Cameron Shown Hard Line by EU Budget Chief Over Surcharge

The European Union’s budget chief said the U.K. should be prepared to pay a 2.1 billion-euro ($2.7 billion) surcharge to the EU this year or face the threat of penalty fees, drawing a hard line over Britain’s latest spending spat with the bloc.

European Budget Commissioner Jacek Dominik said he was surprised by the outrage that British Prime Minister David Cameron expressed at an Oct. 23-24 EU summit about the extra invoice to the British government from the European Commission, the 28-nation bloc’s executive arm.

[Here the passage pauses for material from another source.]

DFT results

SevenNet-l3i5 (machine-learned potential) predicts that SrZn2Ga2 (space group P4/nmm, no. 129) has a lowest optical phonon at the zone centre (negative if imaginary) of 29.81 cm⁻¹. AM05+U gives CuSe (space group P4_2/mmc, no. 131) a lowest optical phonon at the zone centre (negative if imaginary) of 96.86 cm⁻¹. PBEsol predicts that B2 TiPt (under an applied pressure of 6 GPa) has a volume of 15.0 Å³/atom. When TiPt (Pm-3m) at ambient pressure is measured, the volume is 16.26 Å³/atom (diffraction). PBEsol gives Ba2ZrTiO6 (space group Fm-3m, no. 225) a density of 6.217 g/cm³, a mean distance to the nearest neighbour of 2.176 Å, a lattice constant a of 8.166 Å and a mean distance from the Ba site to its 12 nearest neighbours of 2.888 Å.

The additional bill stems from an adjustment to the economic-output data of all EU countries dating as far back as 1995 and was shared with them in mid-October, said Dominik. He said no EU government, including the “experienced” U.K. administration, sounded an alarm bell during consultations earlier this month.

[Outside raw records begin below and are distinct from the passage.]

HSE06 run on CrCu8 (space group I4/mmm), (001) surface, 3.6 Å film finished: calculated bandgap = 0.00 eV
HSE06 run on Sr2LiAgTe2F2 (space group P-4m2) finished: calculated bandgap = 2.80 eV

First-principles data

BiIn3Te6 (R-3m, no. 166)
functional: r²SCAN+rVV10
magnetic moment per atom: 0.00 μB/atom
Calculated properties

Formula & Space group & Case & Theory & Magnetic moment per atom [μ_B/atom] & lab value \\
\hline
RuCuCo & P3m1, #156 & - & GGA-PBE & 0.00 & - \\
Co & Fd-3m & - & r2SCAN meta-GGA & 1.85 & Co (phase not stated): saturation moment per atom 1.72 μB (at absolute zero) \\
NaMnBi & P4/nmm, #129 & - & PW91 & 0.00 & - \\
WTiS$_3$Te & P3m1, #156 & - & PBE+D3(BJ) & 0.02 & - \\
ZnCo3C & Pm-3m & on the lattice of MgCo3C & DFT-LDA & 0.17 & - \\
Co$_2$PdNi$_3$ & P3m1, #156 & (0001)-plane biaxial strain: -3% & GGA-PBEsol & 0.92 & - \\
stannite-type copper manganese tin sulfide & - & - & HSEsol & 0.62 & saturation moment per atom 0.5875 μB (in a saturating field, 1.4 K, vibrating-sample magnetometry) \\
MgMnTi$_2$O$_6$ & R3, #146 & - & r2SCAN meta-GGA & 0.00 & - \\
Fe$_2$Co$_2$MnNi & P4/mmm, #123 & - & GGA-PBE & 2.19 & - \\
SrPbCrNbO6 & F-43m & - & r²SCANh & 0.30 & - \\
BiFe2CoO6 & P21/c & - & r2SCAN meta-GGA & 0.00 & - \\
ZnFe$_2$S$_4$ & Fd$\bar{3}$m, #227 & - & GGA-PBE & 0.29 & - \\
monoclinic Cr$_3$Se$_4$ & C2/m, #12 & +1% axial strain in the [010] direction & DFT-LDA & 1.35 & - \\
orthorhombic FeSe & Cmme & -1.5% biaxial strain in the (001) plane & rVV10 & 0.00 & - \\
VSnSe$_4$ & P$\bar{3}$m1, #164 & +1.5% axial strain in the [11$\bar{2}$0] direction & LDA (VWN) & 0.18 & - \\
CoNiGe$_2$ & Pmm2, #25 & fixed CoNiSn$_2$ cell & GGA-PBE & 0.18 & - \\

“They all knew about it,” Dominik told reporters today in Brussels. “None of the member states has raised any questions concerning the data.”

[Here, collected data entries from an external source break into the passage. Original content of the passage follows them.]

Computed values

Q: What does GGA-PBEsol give for a neutral S interstitial in BaCu3S3 (Pm-3n) (28-atom cell)?
A: The N(E) within ~0.4 eV of E$_F$ is 0.366 states/eV per atom.

Q: What does mBEEF give for Pb substituting for Si in ScAl2Si (I-4m2) (20% Pb)?
A: The N(E) within ~0.4 eV of E$_F$ is 0.352 states/eV per atom.

Q: What does HSE06 give for a neutral missing Ge atom (next to 7 Ge, 2 Si, 2 Ti and 3 W) in WTiSiGe$_3$ (No. 5) (36-atom cell)?
A: The N(E) within ~0.4 eV of E$_F$ is 0.284 states/eV per atom.

Task: estimate the LDA result for N substituting for S (site 2 of 4) in Hf2S2SeTe (P1) (1 in 8).
Answer: N(E) within ~0.4 eV of E$_F$ 0.244 states/eV per atom

Q: What does r²SCAN give for Ga substituting for Al in Y$_3$CuAl$_3$Si$_2$ (No. 157) (1 in 9)?
A: The N(E) within ~0.4 eV of E$_F$ is 0.384 states/eV per atom.

Q: What does HSE06 give for Ir2Si (Pnma)?
A: The N(E) within ~0.4 eV of E$_F$ is 0.338 states/eV per atom.

Task: estimate the r²SCAN result for K substituting for Ba in Ba$_2$IrO$_4$ (No. 139) (1 in 10).
Answer: N(E) within ~0.4 eV of E$_F$ 0.484 states/eV per atom

Task: estimate the GGA-PBEsol result for HfZrTi$_6$N$_8$ (No. 69).
Answer: N(E) within ~0.4 eV of E$_F$ 0.392 states/eV per atom and enthalpy of mixing ΔH$_{mix}$ from the Pmmm end members HfTi$_3$N$_4$ and ZrTi$_3$N$_4$ -0.167 meV/atom

Q: What does MVS give for In3AlAs4 (R-3m)?
A: The N(E) within ~0.4 eV of E$_F$ is 0.386 states/eV per atom.

Q: What does HSE06 give for Zr$_2$IrPtSi$_2$ (No. 31)?
A: The N(E) within ~0.4 eV of E$_F$ is 0.362 states/eV per atom.

Task: estimate the HSE06 result for Ti substituting for Y (next to 12 Si) in Y$_2$PtSi$_3$ (No. 191) (1 in 8).
Answer: N(E) within ~0.4 eV of E$_F$ 0.256 states/eV per atom

Task: estimate the HSEsol result for Ni3Ti-type TiPt$_3$.
Answer: N(E) within ~0.4 eV of E$_F$ 0.244 states/eV per atom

The comments signal a lack of EU appetite to give Cameron a face-saving way out of a political corner that highlights Britain’s growing EU skepticism. Faced with a U.K. general election in May, Cameron is seeking to blunt gains by the U.K. Independence Party as it steps up its campaign to take the country out of the EU four decades after joining.

On Oct. 24 in Brussels, Cameron called the EU’s demand for an extra U.K. contribution due at the beginning of December an “appalling way to behave” and said “I’m not paying that bill on Dec. 1.”

This Week

U.K. Chancellor of the Exchequer George Osborne plans to discuss the budget surcharge with his German counterpart, Wolfgang Schaeuble, this week. EU finance ministers may address the issue at a meeting scheduled for Nov. 7.

Cameron, who today repeated his refusal to pay the bill on Dec. 1, risks having few supporters in the European budget spat this time around. The Netherlands, a traditional British ally on such matters, signaled it would cough up an extra 643 million euros that the EU has demanded of the Dutch government.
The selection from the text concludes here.